Below are some entries. Copy each line in them that holds "RPBE".

* MATERIAL SUPPLIED:
========================

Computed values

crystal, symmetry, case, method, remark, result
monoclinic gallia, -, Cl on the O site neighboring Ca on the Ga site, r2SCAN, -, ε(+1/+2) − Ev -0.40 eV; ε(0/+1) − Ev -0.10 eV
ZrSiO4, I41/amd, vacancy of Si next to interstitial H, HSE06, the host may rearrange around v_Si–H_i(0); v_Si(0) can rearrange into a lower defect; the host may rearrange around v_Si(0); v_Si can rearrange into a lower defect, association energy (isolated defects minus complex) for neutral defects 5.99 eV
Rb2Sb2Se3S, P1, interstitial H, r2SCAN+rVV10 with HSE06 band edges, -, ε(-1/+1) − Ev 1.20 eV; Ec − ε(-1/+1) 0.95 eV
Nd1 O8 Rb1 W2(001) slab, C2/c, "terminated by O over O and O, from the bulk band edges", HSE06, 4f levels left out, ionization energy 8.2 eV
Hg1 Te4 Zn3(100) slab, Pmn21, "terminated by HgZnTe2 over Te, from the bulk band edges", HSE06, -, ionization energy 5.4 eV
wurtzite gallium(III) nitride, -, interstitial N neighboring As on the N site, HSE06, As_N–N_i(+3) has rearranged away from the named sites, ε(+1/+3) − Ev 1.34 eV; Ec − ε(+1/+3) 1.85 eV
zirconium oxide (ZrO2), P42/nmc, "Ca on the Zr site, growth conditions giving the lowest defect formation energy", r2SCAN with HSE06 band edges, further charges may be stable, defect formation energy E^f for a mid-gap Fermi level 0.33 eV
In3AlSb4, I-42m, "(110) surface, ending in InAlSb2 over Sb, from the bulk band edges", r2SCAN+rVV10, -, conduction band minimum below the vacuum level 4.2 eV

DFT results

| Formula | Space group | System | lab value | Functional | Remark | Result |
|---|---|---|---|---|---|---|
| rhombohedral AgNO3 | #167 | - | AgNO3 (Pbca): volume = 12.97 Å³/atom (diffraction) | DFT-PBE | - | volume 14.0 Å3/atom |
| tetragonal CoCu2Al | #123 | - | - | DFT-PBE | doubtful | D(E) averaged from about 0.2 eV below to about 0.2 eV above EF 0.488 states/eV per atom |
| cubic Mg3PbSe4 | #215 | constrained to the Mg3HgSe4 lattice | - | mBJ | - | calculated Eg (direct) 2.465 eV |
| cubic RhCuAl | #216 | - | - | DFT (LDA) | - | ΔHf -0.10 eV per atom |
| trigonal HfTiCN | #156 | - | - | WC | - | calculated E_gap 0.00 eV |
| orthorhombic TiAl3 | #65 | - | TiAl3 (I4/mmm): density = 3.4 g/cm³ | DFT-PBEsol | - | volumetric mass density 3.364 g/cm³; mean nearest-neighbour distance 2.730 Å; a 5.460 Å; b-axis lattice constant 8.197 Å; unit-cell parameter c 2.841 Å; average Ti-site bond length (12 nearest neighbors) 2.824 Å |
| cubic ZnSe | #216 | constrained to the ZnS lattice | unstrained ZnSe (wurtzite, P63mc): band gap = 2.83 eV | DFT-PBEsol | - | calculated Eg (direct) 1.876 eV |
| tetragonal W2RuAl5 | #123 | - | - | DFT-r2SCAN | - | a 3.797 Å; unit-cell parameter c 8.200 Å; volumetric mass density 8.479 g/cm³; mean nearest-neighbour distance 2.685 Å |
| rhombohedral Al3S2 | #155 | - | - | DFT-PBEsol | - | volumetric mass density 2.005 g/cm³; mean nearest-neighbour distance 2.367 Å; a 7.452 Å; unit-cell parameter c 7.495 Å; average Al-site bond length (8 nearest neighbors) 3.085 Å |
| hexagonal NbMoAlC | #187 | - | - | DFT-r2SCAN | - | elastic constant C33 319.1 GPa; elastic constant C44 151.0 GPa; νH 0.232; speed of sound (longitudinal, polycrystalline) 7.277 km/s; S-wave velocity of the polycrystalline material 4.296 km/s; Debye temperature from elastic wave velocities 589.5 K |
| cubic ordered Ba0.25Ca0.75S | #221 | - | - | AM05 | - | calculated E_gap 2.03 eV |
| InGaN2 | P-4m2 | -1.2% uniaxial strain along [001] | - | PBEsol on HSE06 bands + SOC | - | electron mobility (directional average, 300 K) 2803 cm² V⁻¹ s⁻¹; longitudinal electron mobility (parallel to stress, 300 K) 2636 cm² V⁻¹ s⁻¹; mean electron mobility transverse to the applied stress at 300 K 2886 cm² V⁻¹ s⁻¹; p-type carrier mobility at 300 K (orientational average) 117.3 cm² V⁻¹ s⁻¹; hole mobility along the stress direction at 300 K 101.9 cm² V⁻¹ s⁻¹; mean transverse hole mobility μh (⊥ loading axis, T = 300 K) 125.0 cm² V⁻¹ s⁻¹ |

========================

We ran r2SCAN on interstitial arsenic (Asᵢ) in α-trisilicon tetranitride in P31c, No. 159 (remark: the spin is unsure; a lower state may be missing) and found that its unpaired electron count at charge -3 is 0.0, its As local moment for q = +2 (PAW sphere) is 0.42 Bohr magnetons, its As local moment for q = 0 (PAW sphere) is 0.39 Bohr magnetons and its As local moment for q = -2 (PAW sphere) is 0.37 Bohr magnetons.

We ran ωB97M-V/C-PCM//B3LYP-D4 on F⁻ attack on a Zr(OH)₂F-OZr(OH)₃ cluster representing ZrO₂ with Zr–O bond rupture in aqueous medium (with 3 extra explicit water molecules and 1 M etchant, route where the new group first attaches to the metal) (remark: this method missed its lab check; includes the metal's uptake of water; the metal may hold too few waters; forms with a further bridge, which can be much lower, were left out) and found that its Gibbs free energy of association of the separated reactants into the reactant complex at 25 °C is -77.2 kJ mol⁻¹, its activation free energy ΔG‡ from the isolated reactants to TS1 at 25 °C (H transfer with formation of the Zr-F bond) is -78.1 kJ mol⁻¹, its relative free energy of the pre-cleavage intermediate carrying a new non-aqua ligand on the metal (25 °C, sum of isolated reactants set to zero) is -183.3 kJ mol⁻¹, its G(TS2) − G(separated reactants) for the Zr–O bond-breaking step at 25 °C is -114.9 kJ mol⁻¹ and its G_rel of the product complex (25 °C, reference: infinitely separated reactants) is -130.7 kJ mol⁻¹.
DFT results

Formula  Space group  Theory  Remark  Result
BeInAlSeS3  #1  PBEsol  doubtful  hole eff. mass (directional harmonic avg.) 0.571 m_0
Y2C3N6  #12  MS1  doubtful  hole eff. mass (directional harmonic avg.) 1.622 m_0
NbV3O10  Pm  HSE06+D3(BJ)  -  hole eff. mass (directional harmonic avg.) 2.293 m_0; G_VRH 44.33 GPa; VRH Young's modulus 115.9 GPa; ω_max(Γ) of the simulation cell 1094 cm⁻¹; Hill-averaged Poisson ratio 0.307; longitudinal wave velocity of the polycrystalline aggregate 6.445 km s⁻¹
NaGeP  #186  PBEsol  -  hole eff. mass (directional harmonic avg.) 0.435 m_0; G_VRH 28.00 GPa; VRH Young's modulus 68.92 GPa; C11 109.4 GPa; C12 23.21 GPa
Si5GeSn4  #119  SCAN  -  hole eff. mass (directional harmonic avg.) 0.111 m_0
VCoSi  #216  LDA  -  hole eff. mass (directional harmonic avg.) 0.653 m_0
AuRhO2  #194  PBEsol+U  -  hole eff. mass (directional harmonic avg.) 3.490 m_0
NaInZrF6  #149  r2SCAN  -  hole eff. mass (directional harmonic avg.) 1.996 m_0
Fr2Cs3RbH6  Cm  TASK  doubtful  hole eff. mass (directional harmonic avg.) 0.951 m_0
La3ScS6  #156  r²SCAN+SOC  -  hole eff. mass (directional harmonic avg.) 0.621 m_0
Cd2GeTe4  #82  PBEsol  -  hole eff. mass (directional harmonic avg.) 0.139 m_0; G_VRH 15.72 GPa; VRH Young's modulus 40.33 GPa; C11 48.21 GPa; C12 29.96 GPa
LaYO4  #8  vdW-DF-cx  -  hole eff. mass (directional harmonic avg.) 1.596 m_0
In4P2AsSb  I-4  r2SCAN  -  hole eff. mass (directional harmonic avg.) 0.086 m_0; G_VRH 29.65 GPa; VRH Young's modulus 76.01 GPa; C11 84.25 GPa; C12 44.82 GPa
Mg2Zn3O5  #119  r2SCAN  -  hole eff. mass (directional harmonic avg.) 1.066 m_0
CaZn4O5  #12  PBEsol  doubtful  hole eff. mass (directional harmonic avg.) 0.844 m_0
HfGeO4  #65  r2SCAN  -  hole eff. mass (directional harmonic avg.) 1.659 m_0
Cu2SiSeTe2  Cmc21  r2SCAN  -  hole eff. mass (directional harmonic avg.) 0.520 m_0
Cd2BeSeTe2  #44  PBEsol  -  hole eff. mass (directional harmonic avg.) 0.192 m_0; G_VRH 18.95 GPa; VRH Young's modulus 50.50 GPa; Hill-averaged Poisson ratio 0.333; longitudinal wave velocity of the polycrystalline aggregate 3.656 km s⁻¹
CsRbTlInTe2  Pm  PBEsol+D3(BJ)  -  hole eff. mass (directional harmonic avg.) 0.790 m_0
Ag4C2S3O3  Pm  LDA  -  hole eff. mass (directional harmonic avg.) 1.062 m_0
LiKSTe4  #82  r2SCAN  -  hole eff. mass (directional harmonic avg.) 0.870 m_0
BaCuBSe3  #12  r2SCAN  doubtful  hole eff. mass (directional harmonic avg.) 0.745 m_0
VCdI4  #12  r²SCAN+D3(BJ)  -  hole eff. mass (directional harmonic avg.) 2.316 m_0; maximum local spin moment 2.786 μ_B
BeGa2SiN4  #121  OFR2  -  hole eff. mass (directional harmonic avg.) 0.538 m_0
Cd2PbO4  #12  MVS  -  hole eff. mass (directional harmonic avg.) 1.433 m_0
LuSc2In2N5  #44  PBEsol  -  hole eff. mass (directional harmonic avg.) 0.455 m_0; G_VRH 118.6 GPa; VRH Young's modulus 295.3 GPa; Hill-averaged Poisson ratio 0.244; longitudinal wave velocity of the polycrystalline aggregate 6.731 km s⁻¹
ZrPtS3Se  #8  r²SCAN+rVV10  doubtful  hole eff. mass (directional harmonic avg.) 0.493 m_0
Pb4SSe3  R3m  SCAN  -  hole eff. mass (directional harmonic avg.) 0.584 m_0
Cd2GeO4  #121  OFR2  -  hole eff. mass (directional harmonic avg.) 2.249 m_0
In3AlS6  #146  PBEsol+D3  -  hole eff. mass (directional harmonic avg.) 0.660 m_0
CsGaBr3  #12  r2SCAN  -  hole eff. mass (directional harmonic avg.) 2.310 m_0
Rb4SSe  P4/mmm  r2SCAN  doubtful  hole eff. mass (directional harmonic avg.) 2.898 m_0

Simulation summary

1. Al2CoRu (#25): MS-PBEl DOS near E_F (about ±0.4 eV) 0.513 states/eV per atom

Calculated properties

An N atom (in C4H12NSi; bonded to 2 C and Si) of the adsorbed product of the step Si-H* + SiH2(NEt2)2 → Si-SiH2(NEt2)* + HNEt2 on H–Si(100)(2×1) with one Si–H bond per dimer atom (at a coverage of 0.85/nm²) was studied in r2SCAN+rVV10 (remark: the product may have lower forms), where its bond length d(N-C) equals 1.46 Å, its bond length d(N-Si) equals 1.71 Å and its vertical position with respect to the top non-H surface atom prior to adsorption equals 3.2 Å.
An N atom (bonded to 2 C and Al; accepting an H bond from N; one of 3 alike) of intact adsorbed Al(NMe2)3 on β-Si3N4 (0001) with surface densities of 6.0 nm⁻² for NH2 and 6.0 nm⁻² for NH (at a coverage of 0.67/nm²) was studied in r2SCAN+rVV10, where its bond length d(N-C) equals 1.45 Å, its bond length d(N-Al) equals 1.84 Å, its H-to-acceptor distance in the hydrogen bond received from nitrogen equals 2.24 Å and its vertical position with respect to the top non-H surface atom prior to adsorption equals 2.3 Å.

========================

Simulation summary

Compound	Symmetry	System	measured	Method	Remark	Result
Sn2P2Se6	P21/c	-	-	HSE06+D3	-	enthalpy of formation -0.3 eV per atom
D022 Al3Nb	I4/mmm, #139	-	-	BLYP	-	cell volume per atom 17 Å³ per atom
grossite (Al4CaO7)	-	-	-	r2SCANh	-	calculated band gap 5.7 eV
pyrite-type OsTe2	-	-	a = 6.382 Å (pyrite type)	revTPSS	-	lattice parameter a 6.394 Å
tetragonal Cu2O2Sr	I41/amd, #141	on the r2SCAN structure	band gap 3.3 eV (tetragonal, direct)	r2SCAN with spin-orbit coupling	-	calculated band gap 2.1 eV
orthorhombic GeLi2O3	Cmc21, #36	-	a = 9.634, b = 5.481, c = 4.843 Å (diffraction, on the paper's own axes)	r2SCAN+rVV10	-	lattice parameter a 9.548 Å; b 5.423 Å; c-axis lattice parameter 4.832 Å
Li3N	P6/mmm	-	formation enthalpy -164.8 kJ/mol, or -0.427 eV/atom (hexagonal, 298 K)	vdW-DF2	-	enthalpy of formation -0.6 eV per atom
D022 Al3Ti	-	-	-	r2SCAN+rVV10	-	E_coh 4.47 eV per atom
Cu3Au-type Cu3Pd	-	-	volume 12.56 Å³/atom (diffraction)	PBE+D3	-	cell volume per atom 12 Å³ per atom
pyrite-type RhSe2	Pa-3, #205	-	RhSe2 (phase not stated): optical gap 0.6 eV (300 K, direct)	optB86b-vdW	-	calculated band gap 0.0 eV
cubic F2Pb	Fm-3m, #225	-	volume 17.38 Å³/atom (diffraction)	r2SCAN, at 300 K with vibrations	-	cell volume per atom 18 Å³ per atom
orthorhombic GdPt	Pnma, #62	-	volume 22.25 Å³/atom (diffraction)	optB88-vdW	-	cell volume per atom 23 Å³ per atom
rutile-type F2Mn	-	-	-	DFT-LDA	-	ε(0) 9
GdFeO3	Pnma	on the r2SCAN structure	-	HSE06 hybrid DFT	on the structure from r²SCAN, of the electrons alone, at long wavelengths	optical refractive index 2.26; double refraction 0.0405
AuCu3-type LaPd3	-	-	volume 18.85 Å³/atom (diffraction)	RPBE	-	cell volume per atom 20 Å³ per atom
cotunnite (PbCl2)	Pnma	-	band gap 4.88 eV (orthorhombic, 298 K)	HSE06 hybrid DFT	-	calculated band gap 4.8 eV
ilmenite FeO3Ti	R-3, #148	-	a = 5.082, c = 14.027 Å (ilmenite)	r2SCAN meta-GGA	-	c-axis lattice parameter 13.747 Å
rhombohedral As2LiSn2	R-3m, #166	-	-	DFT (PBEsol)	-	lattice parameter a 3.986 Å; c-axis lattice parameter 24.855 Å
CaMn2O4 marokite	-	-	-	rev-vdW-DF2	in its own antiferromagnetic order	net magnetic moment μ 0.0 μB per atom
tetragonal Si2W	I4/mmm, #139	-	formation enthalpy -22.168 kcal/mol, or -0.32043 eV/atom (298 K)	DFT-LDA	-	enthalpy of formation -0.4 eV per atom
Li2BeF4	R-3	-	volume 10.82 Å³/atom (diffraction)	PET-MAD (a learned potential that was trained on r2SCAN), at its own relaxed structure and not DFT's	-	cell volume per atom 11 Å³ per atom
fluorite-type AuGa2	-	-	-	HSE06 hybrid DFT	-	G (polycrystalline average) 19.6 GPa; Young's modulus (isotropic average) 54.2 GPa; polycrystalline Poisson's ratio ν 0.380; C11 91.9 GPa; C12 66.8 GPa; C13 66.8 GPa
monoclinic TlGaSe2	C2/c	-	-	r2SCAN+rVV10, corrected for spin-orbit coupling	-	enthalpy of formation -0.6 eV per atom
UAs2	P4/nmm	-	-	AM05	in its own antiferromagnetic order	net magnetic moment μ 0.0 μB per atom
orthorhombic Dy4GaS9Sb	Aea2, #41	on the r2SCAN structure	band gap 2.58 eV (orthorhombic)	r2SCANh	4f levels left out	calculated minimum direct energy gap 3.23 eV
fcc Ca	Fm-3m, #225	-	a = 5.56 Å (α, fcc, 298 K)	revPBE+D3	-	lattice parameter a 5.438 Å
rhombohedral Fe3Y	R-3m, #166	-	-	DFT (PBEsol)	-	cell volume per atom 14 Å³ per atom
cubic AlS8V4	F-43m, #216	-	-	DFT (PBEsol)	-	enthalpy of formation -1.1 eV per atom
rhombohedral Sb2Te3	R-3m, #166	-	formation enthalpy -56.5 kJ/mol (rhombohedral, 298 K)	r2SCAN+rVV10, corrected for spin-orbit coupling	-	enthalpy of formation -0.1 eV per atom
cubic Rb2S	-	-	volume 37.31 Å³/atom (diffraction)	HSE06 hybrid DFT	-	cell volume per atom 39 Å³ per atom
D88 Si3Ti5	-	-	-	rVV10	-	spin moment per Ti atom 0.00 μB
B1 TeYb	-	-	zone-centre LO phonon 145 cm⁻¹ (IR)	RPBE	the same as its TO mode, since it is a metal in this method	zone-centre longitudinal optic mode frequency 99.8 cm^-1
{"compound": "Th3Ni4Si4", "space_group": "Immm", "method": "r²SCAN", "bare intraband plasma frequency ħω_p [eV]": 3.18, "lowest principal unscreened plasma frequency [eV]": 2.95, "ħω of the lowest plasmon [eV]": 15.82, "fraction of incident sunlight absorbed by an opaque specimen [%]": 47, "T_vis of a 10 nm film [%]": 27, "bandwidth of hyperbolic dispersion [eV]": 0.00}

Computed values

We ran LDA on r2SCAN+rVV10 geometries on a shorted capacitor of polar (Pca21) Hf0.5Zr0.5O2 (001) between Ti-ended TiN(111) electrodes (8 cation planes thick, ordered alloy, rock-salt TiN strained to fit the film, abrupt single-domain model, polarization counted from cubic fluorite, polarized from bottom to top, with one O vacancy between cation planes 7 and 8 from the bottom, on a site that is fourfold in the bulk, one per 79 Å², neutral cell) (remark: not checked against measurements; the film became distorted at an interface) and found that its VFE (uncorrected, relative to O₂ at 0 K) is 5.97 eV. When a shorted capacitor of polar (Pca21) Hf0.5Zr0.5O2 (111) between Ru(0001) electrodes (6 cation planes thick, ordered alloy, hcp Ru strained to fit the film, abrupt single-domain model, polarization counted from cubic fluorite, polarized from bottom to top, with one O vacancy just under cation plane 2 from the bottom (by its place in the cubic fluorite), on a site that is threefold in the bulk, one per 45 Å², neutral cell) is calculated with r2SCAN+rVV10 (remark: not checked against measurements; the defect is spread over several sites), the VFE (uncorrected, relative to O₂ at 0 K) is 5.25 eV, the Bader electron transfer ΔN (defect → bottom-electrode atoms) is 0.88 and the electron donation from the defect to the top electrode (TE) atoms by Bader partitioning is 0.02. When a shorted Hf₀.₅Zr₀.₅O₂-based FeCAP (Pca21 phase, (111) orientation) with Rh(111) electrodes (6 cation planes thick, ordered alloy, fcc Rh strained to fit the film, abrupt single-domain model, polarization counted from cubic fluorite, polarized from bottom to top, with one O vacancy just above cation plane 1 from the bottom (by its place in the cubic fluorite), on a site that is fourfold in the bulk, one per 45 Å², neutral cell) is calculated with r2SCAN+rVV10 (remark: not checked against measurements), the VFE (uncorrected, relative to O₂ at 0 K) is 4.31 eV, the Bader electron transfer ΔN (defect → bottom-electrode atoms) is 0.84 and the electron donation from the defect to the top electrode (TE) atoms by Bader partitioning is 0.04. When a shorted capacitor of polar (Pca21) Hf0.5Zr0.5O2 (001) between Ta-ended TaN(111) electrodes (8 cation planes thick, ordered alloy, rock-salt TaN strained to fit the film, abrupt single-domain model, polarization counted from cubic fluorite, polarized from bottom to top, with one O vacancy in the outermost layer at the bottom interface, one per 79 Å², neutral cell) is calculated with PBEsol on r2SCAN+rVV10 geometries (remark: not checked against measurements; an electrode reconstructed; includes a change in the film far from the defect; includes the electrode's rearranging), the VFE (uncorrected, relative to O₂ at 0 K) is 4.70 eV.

========================

* RESULT BELOW:
AuCu3-type LaPd3	-	-	volume 18.85 Å³/atom (diffraction)	RPBE	-	cell volume per atom 20 Å³ per atom
B1 TeYb	-	-	zone-centre LO phonon 145 cm⁻¹ (IR)	RPBE	the same as its TO mode, since it is a metal in this method	zone-centre longitudinal optic mode frequency 99.8 cm^-1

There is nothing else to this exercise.